There is really very few places in a the Bible that can't be
understood with a Grade 8 literacy level. The King James Version is a
little more archaic, but that says more about modern education than it
does about the language. The Old Testament is more susceptible to
misinterpretation than the New Testament, because it was written in a
very concrete worldview very different from our modern Greco-Roman
culture. The New Testament was written in a Greco-Roman cultural
worldview fundamentally similar to ours, so it's not as hard, assuming
some basic ideas common to their culture are held in mind.
>
> Of course, Xians should not be using the Old Testament at all, as Paul
> wrote that If we insist on placing ourselves under the old law, we are
> obligated to keep every commandment of the law (Gal. 5:3).
> i.e. you have to obey all the cleansing laws, sacrifices, death and
> other severe penalties for crimes, slavery, treatment of women as
> property, polygamy, etc. etc.
This is a common misconception that relates to the aforementioned
concepts that were common to their culture but are not so much in
ours. Paul's central theme in Galatians, what he is talking about, is
the means by which people get right with God. It was a common idea
among the Jewish religious leadership of the time that people earned
their resurrection and place in Heaven by keeping all of the Old
Testament laws. The central message of Christianity is that Salvation
is a free gift from Jesus Christ, and that there is no way any human
beng could earn it on their own, even if they lived like Mother
Theresa for a million years. Jesus said in the Gospels that [slight
paraphrase] "You can only go to Heaven if you are more righteous than
the Pharisees [the most law-keeping Jews of the day]". The idea is
that if we had to depend on our own works to get to Heaven, no one
would make it. What Paul is saying is that if you are depending on
keeping the Law to save you, you need to keep all of them, and keep
them more perfectly than no human being ever has.
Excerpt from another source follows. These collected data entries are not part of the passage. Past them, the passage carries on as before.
Relaxed structures: Pnma BeAl2O4(101) on Fd-3m Si(100)

1 cell of BeAl2O4(101) on 4 of Si(100), with [010] along [001]; the film is strained by +4.8% and −0.5% in the plane and −0.9% along its normal. The learned potential PET-MAD placed the film on the substrate, for up to three pairs of terminations. DFT then relaxed up to 6 Å on each side of the interface, with the rest of the substrate held and the rest of the film rigid, and the same atoms of each slab alone.

The strained slab of Pnma BeAl2O4(101) alone (40 Al, 20 Be and 80 O atoms), relaxed in r2SCAN+rVV10:
140
Lattice="3.8403 3.8403 0 -7.6806 7.6806 0 0 0 33.6" pbc="T T F"
Be -7.457 7.754 6.917
O 0.471 1.533 7.25
O 2.605 3.667 7.251
Be -0.516 4.655 7.631
O -1.606 5.744 7.566
O -4.032 4.33 7.651
O -6.524 6.821 7.902
Al -1.276 1.574 7.979
Al -5.269 5.567 8.161
O -1.154 3.416 8.38
O 0.722 5.294 8.379
O -4.607 8.745 8.442
Al -2.626 4.836 8.758
Al -0.697 6.764 8.758
Al -6.365 8.679 8.819
Al -4.541 10.503 8.819
O -4.031 6.171 9.328
O -2.033 8.169 9.327
O -0.483 0.781 9.445
O 1.428 2.71 9.66
Al 0.096 4.04 9.975
O -1.328 5.466 10.037
Al -3.812 7.95 9.95
O -3.489 3.787 10.122
Be -4.662 4.959 10.323
O -5.72 8.038 10.567
O -3.899 9.858 10.567
Be -1.047 1.343 10.781
Be -5.497 9.635 10.961
O 1.185 5.001 11.15
O -0.864 2.953 11.15
Be -1.833 5.971 11.458
O -3.063 7.201 11.549
O -5.196 5.492 11.661
Al -2.809 3.106 11.768
Al -6.67 6.969 11.769
O -0.336 0.632 12.084
O 1.68 2.458 12.364
O -2.541 4.871 12.474
O -0.732 6.675 12.476
Al -0.139 2.356 12.843
Al 1.779 4.277 12.843
Al -3.98 6.196 12.842
Al -2.06 8.117 12.842
O -5.418 7.52 13.209
O -3.386 9.558 13.208
O -1.958 2.254 13.321
O 0.057 4.08 13.601
Al -1.296 5.434 13.916
Al -5.146 9.284 13.895
O -2.749 6.888 14.039
O -4.897 5.195 14.14
Be -6.119 6.41 14.202
O 0.577 1.753 14.516
O 2.386 3.557 14.516
Be -2.473 2.771 14.707
Be 0.802 3.332 14.936
O -2.249 4.352 15.127
O -0.218 6.39 15.127
Be -3.234 7.376 15.441
O -4.455 8.589 15.501
O -6.604 6.898 15.604
Al -0.377 0.674 15.727
Al -4.205 4.502 15.747
O -1.729 2.026 16.042
O 0.286 3.851 16.322
O -3.935 6.264 16.432
O -2.125 8.068 16.434
Al -1.532 3.749 16.801
Al 0.386 5.67 16.801
Al -5.373 7.589 16.8
Al -3.454 9.51 16.8
O 0.869 1.233 17.167
O 2.901 3.271 17.167
O -3.351 3.648 17.28
O -1.337 5.473 17.559
Al 1.141 2.997 17.854
Al -2.69 6.828 17.874
O -4.143 8.281 17.997
O -6.29 6.589 18.099
Be -7.512 7.803 18.161
O -0.816 3.146 18.474
O 0.993 4.95 18.474
Be -3.867 4.165 18.666
Be -0.592 4.726 18.894
O -3.643 5.745 19.085
O -1.612 7.783 19.085
Be -4.627 8.769 19.399
O 1.832 2.302 19.459
O -0.317 0.611 19.562
Al -1.771 2.067 19.686
Al -5.599 5.895 19.705
O -3.122 3.419 20
O -1.107 5.245 20.28
O -5.328 7.658 20.39
O -3.519 9.462 20.392
Al 0.914 1.302 20.759
Al 2.834 3.223 20.758
Al -2.926 5.143 20.759
Al -1.008 7.064 20.759
O -0.524 2.626 21.126
O 1.508 4.665 21.125
O -4.745 5.041 21.238
O -2.73 6.867 21.517
Al -0.255 4.393 21.833
Al -4.077 8.212 21.832
O -5.55 9.687 21.935
O -0.005 0.299 22.049
Be -1.23 1.527 22.142
O -2.2 4.547 22.45
O -0.412 6.337 22.45
Be -5.247 5.544 22.639
Be -2.023 6.158 22.817
O -5.026 7.142 23.031
O -3.006 9.162 23.032
Be 1.598 2.54 23.274
O 0.427 3.713 23.475
O -1.739 2.037 23.564
Al -3.161 3.457 23.62
Al -6.935 7.231 23.648
O -4.491 4.787 23.938
O -2.583 6.72 24.158
O 0.968 1.328 24.269
O 2.809 3.168 24.268
Al -0.438 2.666 24.843
Al 1.474 4.578 24.841
Al -4.381 6.499 24.777
Al -2.364 8.517 24.774
O -1.902 4.085 25.226
O 0.055 6.045 25.223
O -6.139 6.434 25.153
Al -5.474 9.611 25.434
Al -1.785 5.925 25.618
O -4.219 8.355 25.701
O 0.97 3.169 25.946
O -1.454 1.752 26.035
Be -2.544 2.845 25.967
O -3.535 5.962 26.35
O -1.824 7.673 26.348
Be -3.285 7.422 26.676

Now here's the subtle concept, and this is a piece of theology that
confuses even a lot of Christians. One of the books of the New
Testament (James, for those of you keeping track :)) discusses at
length the idea that good works are necesary to salvation. A lot of
people see this as being a complete contradiction between James and
Galatians. One says salvation is a free gift by grace, and the other
says that faith without works is dead. How it plays out in real life
is that, when a Christian has had an authentic conversion experience
[bear in mind this may be as few as 10% of professing believers] ,
they begin to desire to do good works that they had never desired to
do before. So a saved Christian will be doing good works, and starting
to obey God's laws, but they do so because they are already saved.
They do not become saved by doing the good works, they do the good
works because they are already saved.
> The Old Testament is obviously very silly in modern society.
Much of it is aimed fairly precisely at a very different culture than
ours, and all of it is expressed in language that, because of the
different worldview, if it were to be rendered literally, would be
almost unintelligible to us*, but the New Testament summarizes it's
role thusly:
"The Law [Old Testament] was our schoolmaster, to bring us to Christ."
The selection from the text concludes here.